Robin Valentine: I don’t think any videogame has ever more successful­ly evoked the feel of a tabletop RPG. A few hours in Wildermyth is like a supercut of a fantastic year-long Dungeons & Dragons campaign. With the procedural systems as your dungeon master, you follow the lives and adventures of entire parties of heroes, each organicall­y growing and developing in all sorts of unexpected directions. And they really are unexpected – while it’s perfectly possible for a warrior to just find a magic sword and kill a dragon with it, it’s equally likely they’ll be cursed to slowly transform into living crystal, or make a pact with an ancient tree, or upset a witch who turns their head into a raven’s.

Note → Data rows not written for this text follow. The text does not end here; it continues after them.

Simulation summary

Cu2Se (C2/m) by rVV10 => density 6.678 g/cc, mean NN distance 2.475 Å, lattice parameter a 7.686 Å, b-axis length 3.880 Å, interaxial angle β in the conventional cell 98.77 degrees, ⟨dNN⟩ (Se site, 6-fold coordination) 2.577 Å [lab value: Cu2Se (α, Fm-3m): density 6.8 g/cm³]
Co₂Al₂PbSi (Imma) by r²SCAN => density 7.292 g/cc, mean NN distance 2.466 Å, lattice parameter a 5.704 Å, b-axis length 5.721 Å, c-axis length 11.37 Å, ⟨dNN⟩ (Pb site, 9-fold coordination) 2.765 Å
In2Sc3P2N3 (C2/m) by r²SCAN => density 4.964 g/cc, mean NN distance 2.307 Å, lattice parameter a 11.36 Å, b-axis length 3.313 Å, c-axis length 9.196 Å, interaxial angle β in the conventional cell 115.0 degrees
YAg₂Zn₂ (I4/mmm) by PBEsol => density 7.757 g/cc, mean NN distance 2.624 Å, lattice parameter a 4.054 Å, c-axis length 11.34 Å, ⟨dNN⟩ (Y site, 16-fold coordination) 3.297 Å
Ba2SrCu3O6 (C2/m) by r²SCAN => density 6.212 g/cc, mean NN distance 2.145 Å, lattice parameter a 9.313 Å, b-axis length 5.585 Å, c-axis length 6.682 Å, interaxial angle β in the conventional cell 93.38 degrees
B8 aluminum arsenide by r²SCAN => density 4.680 g/cc, mean NN distance 2.625 Å, lattice parameter a 3.751 Å, c-axis length 5.934 Å, shortest Al nearest-neighbor distance 2.625 Å [lab value: AlAs (cubic, F-43m): density 3.76 g/cm³ (300 K)]
SbRuF6 (R-3) by r²SCAN => density 4.716 g/cc, mean NN distance 2.028 Å, lattice parameter a 5.297 Å, c-axis length 14.64 Å, ⟨dNN⟩ (Ru site, 6-fold coordination) 2.003 Å
MoW3Ir2Cu2 (C222) by r²SCAN => density 16.80 g/cc, mean NN distance 2.644 Å, lattice parameter a 5.288 Å, b-axis length 8.184 Å, c-axis length 5.295 Å, average bond length from W to its 12 closest atoms 2.730 Å
Ti₂MoS₄Se₂ (P-6m2) by rVV10 => density 4.286 g/cc, mean NN distance 2.496 Å, lattice parameter a 3.366 Å, c-axis length 18.87 Å, ⟨dNN⟩ (Ti site, 6-fold coordination) 2.462 Å
AgInSn (P42/mmc) by r²SCAN => density 7.654 g/cc, mean NN distance 2.887 Å, lattice parameter a 4.696 Å, c-axis length 6.718 Å, ⟨dNN⟩ (Ag site, 8-fold coordination) 2.887 Å
Ti2MoSi6 (C222) by r²SCAN => density 4.849 g/cc, mean NN distance 2.537 Å, lattice parameter a 4.677 Å, b-axis length 8.128 Å, c-axis length 6.489 Å, ⟨dNN⟩ (Mo site, 10-fold coordination) 2.650 Å
RbSiH2 (C2) by r²SCAN => density 1.982 g/cc, mean NN distance 1.873 Å, lattice parameter a 11.73 Å, b-axis length 5.475 Å, c-axis length 7.987 Å, interaxial angle β in the conventional cell 130.9 degrees
Ru3Ni2Al5 (P4/mmm) by r²SCAN => density 7.253 g/cc, mean NN distance 2.528 Å, lattice parameter a 2.973 Å, c-axis length 14.39 Å, ⟨dNN⟩ (Ni site, 14-fold coordination) 2.686 Å
Hf₃AuAl₃Si₂ (P-62m) by r²SCAN => density 9.495 g/cc, mean NN distance 2.632 Å, lattice parameter a 6.817 Å, c-axis length 3.778 Å, ⟨dNN⟩ (Au site, 9-fold coordination) 2.653 Å
RhNiP (F-43m) by r²SCAN => density 8.275 g/cc, mean NN distance 2.324 Å, lattice parameter a 5.367 Å, ⟨dNN⟩ (Rh site, 4-fold coordination) 2.324 Å
ordered Mg₀.₅Cd₀.₅Te₀.₇₅S₀.₂₅ (Pm) by r²SCAN => density 4.183 g/cc, mean NN distance 2.669 Å, lattice parameter a 7.960 Å, b-axis length 4.589 Å, c-axis length 8.034 Å, interaxial angle β in the conventional cell 111.4 degrees
strontium carbonate (Imm2) by HSE06 => density 3.532 g/cc, mean NN distance 1.530 Å, lattice parameter a 3.849 Å, b-axis length 6.919 Å, c-axis length 5.213 Å, ⟨dNN⟩ (Sr site, 10-fold coordination) 2.718 Å [lab value: SrCO3 (Pnma): density 3.7 g/cm³ (288 to 298 K)]
SrSn₂S₃ (I4/mmm) by HSE06 => density 4.555 g/cc, mean NN distance 2.884 Å, lattice parameter a 4.161 Å, c-axis length 17.74 Å, ⟨dNN⟩ (Sr site, 6-fold coordination) 2.968 Å
magnetite (ferroferric oxide) (Fd-3m), [001] axis strained uniaxially by +1.5% by r²SCAN => density 5.078 g/cc, mean NN distance 1.963 Å, shortest Fe–neighbor distance in the first coordination shell 1.925 Å, longest center-to-vertex distance in the Fe coordination polyhedron 2.076 Å, mean transverse normal strain -0.553 % [lab value: unstrained Fe3O4 (inverse spinel, Fd-3m): density 5.2 g/cm³]
ordered CaBr₃.₅Cl₀.₅ (P1) by r²SCAN => density 3.582 g/cc, mean NN distance 2.663 Å, lattice parameter a 5.561 Å, b-axis length 7.943 Å, c-axis length 8.001 Å, average Cl nearest-neighbor distance 2.271 Å
TiRu2IrAl2 (Cmmm) by r²SCAN => density 10.02 g/cc, mean NN distance 2.589 Å, lattice parameter a 4.293 Å, b-axis length 12.64 Å, c-axis length 3.030 Å, ⟨dNN⟩ (Ir site, 8-fold coordination) 2.618 Å
TiRhCo₄ (F-43m) by r²SCAN (remark: doubtful) => density 8.802 g/cc, mean NN distance 2.478 Å, lattice parameter a 6.632 Å, ⟨dNN⟩ (Rh site, 16-fold coordination) 2.780 Å
SrHfF₆ (Fm-3m) by r²SCAN => density 3.659 g/cc, mean NN distance 2.054 Å, lattice parameter a 8.837 Å, ⟨dNN⟩ (Hf site, 6-fold coordination) 2.003 Å
ordered Ba₀.₅Sr₀.₅FeS₃ (Fm-3m) by PBEsol => density 4.512 g/cc, mean NN distance 2.491 Å, lattice parameter a 9.200 Å, ⟨dNN⟩ (S site, 2-fold coordination) 2.300 Å
Sn₃TeS₂Se₃ (P3m1) by r2SCAN+D3(BJ) => density 5.539 g/cc, mean NN distance 2.696 Å, lattice parameter a 3.807 Å, c-axis length 18.75 Å, ⟨dNN⟩ (Sn site, 6-fold coordination) 2.708 Å
TaMo₂VSi₄ (Pmm2) by r²SCAN => density 7.636 g/cc, mean NN distance 2.530 Å, lattice parameter a 3.120 Å, b-axis length 7.560 Å, c-axis length 4.943 Å, ⟨dNN⟩ (Ta site, 12-fold coordination) 2.800 Å
SrLa2O4 (Cmcm) by r²SCAN => density 5.856 g/cc, mean NN distance 2.415 Å, lattice parameter a 3.558 Å, b-axis length 11.90 Å, c-axis length 11.51 Å, ⟨dNN⟩ (La site, 6-fold coordination) 2.454 Å
half-Heusler titanium cobalt antimonide (F-43m), under biaxial strain of +1.5% in the (001) plane by PBEsol => density 7.554 g/cc, mean NN distance 2.537 Å, shortest Ti–neighbor distance in the first coordination shell 2.537 Å, longest center-to-vertex distance in the Ti coordination polyhedron 2.537 Å, εzz (z normal to the (001) plane) -0.920 %
BaSrCaMoO₆ (F-43m) by r²SCAN => density 5.267 g/cc, mean NN distance 2.154 Å, lattice parameter a 8.322 Å, ⟨dNN⟩ (Ca site, 6-fold coordination) 2.247 Å
AgAl₂AsTe₂ (I-4m2) by r²SCAN => density 4.883 g/cc, mean NN distance 2.588 Å, lattice parameter a 4.192 Å, c-axis length 19.05 Å, ⟨dNN⟩ (Al site, 4-fold coordination) 2.564 Å
Ba₂La₂O₅ (C2/m) by PBEsol => density 6.105 g/cc, mean NN distance 2.426 Å, lattice parameter a 12.96 Å, b-axis length 4.349 Å, c-axis length 7.407 Å, interaxial angle β in the conventional cell 124.5 degrees
rubidium sulphide (P4₂/mnm) by HSE06 => density 2.365 g/cc, mean NN distance 3.263 Å, lattice parameter a 7.400 Å, c-axis length 5.206 Å, ⟨dNN⟩ (Rb site, 3-fold coordination) 3.264 Å [lab value: Rb2S (cubic, Fm-3m): density 2.91 g/cm³ (298 K)]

They even age, and fall in love, and have children; eventually they’ll retire, if they survive the adventurer’s life. They’re never really gone, though – your favourites become legacy heroes who can return rejuvenate­d in subsequent campaigns, like pulling out your favourite old character sheet for yet another dungeon run.

Combine all that with really interestin­g, tactical combat and a great meta layer that sees you adventurin­g across the land while trying to keep it free of invasion and corruption, and you’ve got a recipe for some of the most memorable non-linear stories I’ve ever experience­d. This is the emotional investment of XCOM times 100, and it’s great seeing a videogame draw on the actual feel of tabletop RPGs, instead of just their mechanics or settings.

Just make sure you crank up the difficulty – your heroes’ journeys and the tactical challenges of combat are both more compelling when death lurks near. Campaigns become tales of desperate resistance in the face of overwhelmi­ng odds, and that’s just tasty drama.

Jody Macgregor: I wasn’t sure about Wildermyth at first. I liked the magic and the papercraft monsters hopping around like invisible hands are picking them up, though the adventurer­s resemble smug protagonis­ts of early 2000s webcomics. They shouldn’t be fighting mythic beasts, they should be arguing about Xbox games on a couch.

But I kept playing and I’m glad I did. In a great campaign called ‘Eluna and the Moth’, I brought back old characters alongside fresh ones, and though reset to first level they progressed in other ways. One’s flame-arm spread to cover other limbs, another went from having wings to just being a crow. Their relationsh­ips deepened as well, developing romances and rivalries that played into how they fought together. As Robin says, it’s like a tabletop campaign that runs for ages, players coming and going, all the stories getting tangled up together.